Politics Mondays: Street Violence: A Mayor's Legacy by The Board Of The African-American Business & Residents Association


When a young African-American male was shot outside the new Pearl Theater on Dec. 7 - just two days after it opened - the local media, including the Daily News, and elected officials characterized that act of violence as symbolic of a neighborhood complicit in its own demise.

According to Mayor Street and District Councilman Clarke, North Philadelphians need to make a decision: Embrace and celebrate new developments like the Pearl or be condemned to the unpleasant conditions that have imprisoned them for the last 50 years.

Nothing could be further from the truth.

Violence similar to what occurred outside that mammoth development at Broad and Cecil B. Moore is a byproduct of the neglect and frequent hostility of the mayor, City Council, wealthy developers and other city elites toward North Philadelphia and other troubled neighborhoods.

Instead of investing in the long-suffering people of North Central Philadelphia, the city and the Redevelopment Authority (RDA), in conjunction with alleged non-profits and prominent black Philadelphians, allowed developer Bart Blatstein to create a complex with low-wage jobs for the community and housing for 1,200 Temple students. Nowhere in the planning was there room for affordable housing or neighborhood ownership of any portion of the complex. The developer gets richer; Temple expands on land that could have been used to benefit residents; the gentrification of North Central continues unabated.

Even a casual visitor to the community over the last five years would have witnessed the extraordinary scale of the demolition of housing and commercial structures, funded by the mayor's Neighborhood Transformation Initiative (NTI), ostensibly done in the name of community development. Many architecturally significant buildings were razed to make room for large developments, with their economies of scale.

Where land could not be obtained through the marketplace, the RDA used eminent domain to acquire it. The Philadelphia Housing Authority moved entire families to Northeast Philly. Nothing was democratic about the real estate thefts, relocations or which buildings were demolished.

And now that structures on this land are completed, and the NTI funding nearly exhausted, neighbors are left in a far more precarious position than they were before John Street targeted his old district for "transformation."

Elders are facing dramatically higher real-estate taxes; rents are no longer affordable; both new and old neighborhood businesses that could have been funded with city assistance on neighborhood land are nearly gone. Everywhere are winds of change and the momentum is toward the removal of the poor and long-time residents from North Central.

And so, when a young man is nearly killed outside a sparkling new edifice built without regard to the housing or living-wage employment needs of that community and within a neighborhood being gentrified out of existence, is that crime actually a cry for help, or attention, or respect?

THE SHOOTER is clearly responsible for pulling the trigger and must be held accountable.

But the mayor and his friends created the conditions of hopelessness and despair that made such actions and many more to come inevitable. Far from this being representative of a community that embraced violence, that single shot carried with it a complete and utter repudiation of the mayor's NTI strategy.

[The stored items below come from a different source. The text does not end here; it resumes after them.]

Simulation summary

crystal, case, functional, remark, lattice constant a [Å], lattice constant b [Å], lattice constant c [Å]
"vacancy-compensated Sc-doped Pca2₁ Hf0.25Zr0.75O2, Sc on 6.25% of cation sites and vacancies on 1.56% of O sites", "zero pressure, one Zr23Hf7Sc2O63 SQS", DFT-LDA, not checked against measurements, 5.195, 5.006, 5.033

DFT results

Compound & Space group & Functional & Remark & ΔE$_{f}$ [eV/atom] \\
\hline
HfSnO$_{4}$ & P$\bar{4}$2$_{1}$m & DFT (PBE) & doubtful: it includes the strain energy of another functional's geometry & -2.56 \\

The Pearl , like the Westrum and Pennrose developments to the immediate west, are not shining examples of a bright future for North Philadelphia, but hollow illustrations of a city's failure to address the needs of its poor.

The city and the broader media still have not connected the dots. This means that the violence will continue and the new facades will be incapable of obscuring the ugly truth about the city's priorities.

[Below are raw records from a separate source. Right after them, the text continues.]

Formula, Symmetry, measured, Functional, Bulk elastic modulus [GPa]
Co2Ni8Rh, C2/m, -, r2SCAN meta-GGA, 224
Mg5Pd2Ga5, C2/m, -, r2SCAN meta-GGA, 71
IrPdB, P2_1/m, -, r2SCAN meta-GGA, 215
Th6Mn23, Fm-3m, -, r2SCAN meta-GGA, 68
Y3AlVS7, P6_3, -, r2SCAN meta-GGA, 66
Zr6AlN, R-3, -, r2SCAN meta-GGA, 112
La3Rh7Au2, R-3m, -, r2SCAN meta-GGA, 152
ScVO4, Cmcm, "ScVO4 (zircon, I41/amd): bulk modulus = 178 GPa (300 K, high-pressure powder XRD)", r2SCAN meta-GGA, 91
Sr3Ca2YTe6, C2/m, -, r2SCAN+rVV10, 43
Ti6NiIn2, P-62m, -, r2SCAN meta-GGA, 111
La4CoSi, P-1, -, r2SCAN meta-GGA, 37
MgZr2Ti, P4/mmm, -, r2SCAN meta-GGA, 76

And yet, despite the worst intentions of the city, there are grassroots efforts to rebuild North Philadelphia and similar communities around the city.

Residents and business owners are rejecting the popular lies that the poor want or somehow support violence, crime, litter-filled sidewalks and other urban ills.

The real battle is not between those who pull the triggers and the rest of our communities. It is battle that pits a corrupt and arrogant City Hall against everyday Philadelphians who are deciding to remain residents, organizing to clean up their communities and prospering here.

Gentrification is a greater threat than violence because the former will destroy any chance we have of living in our neighborhood, while the latter is temporary. Communities can defeat both, however, with leadership, planning, better decisions in the voting booth, and faith in one another.

This op-ed appeared in the Philadelphia Daily News and was submitted by the board of the African-American Business & Residents Association (Peggy Martin, Margaret Morris, Al Alston and Sheila Murray, and Frank Hailey, the acting executive director).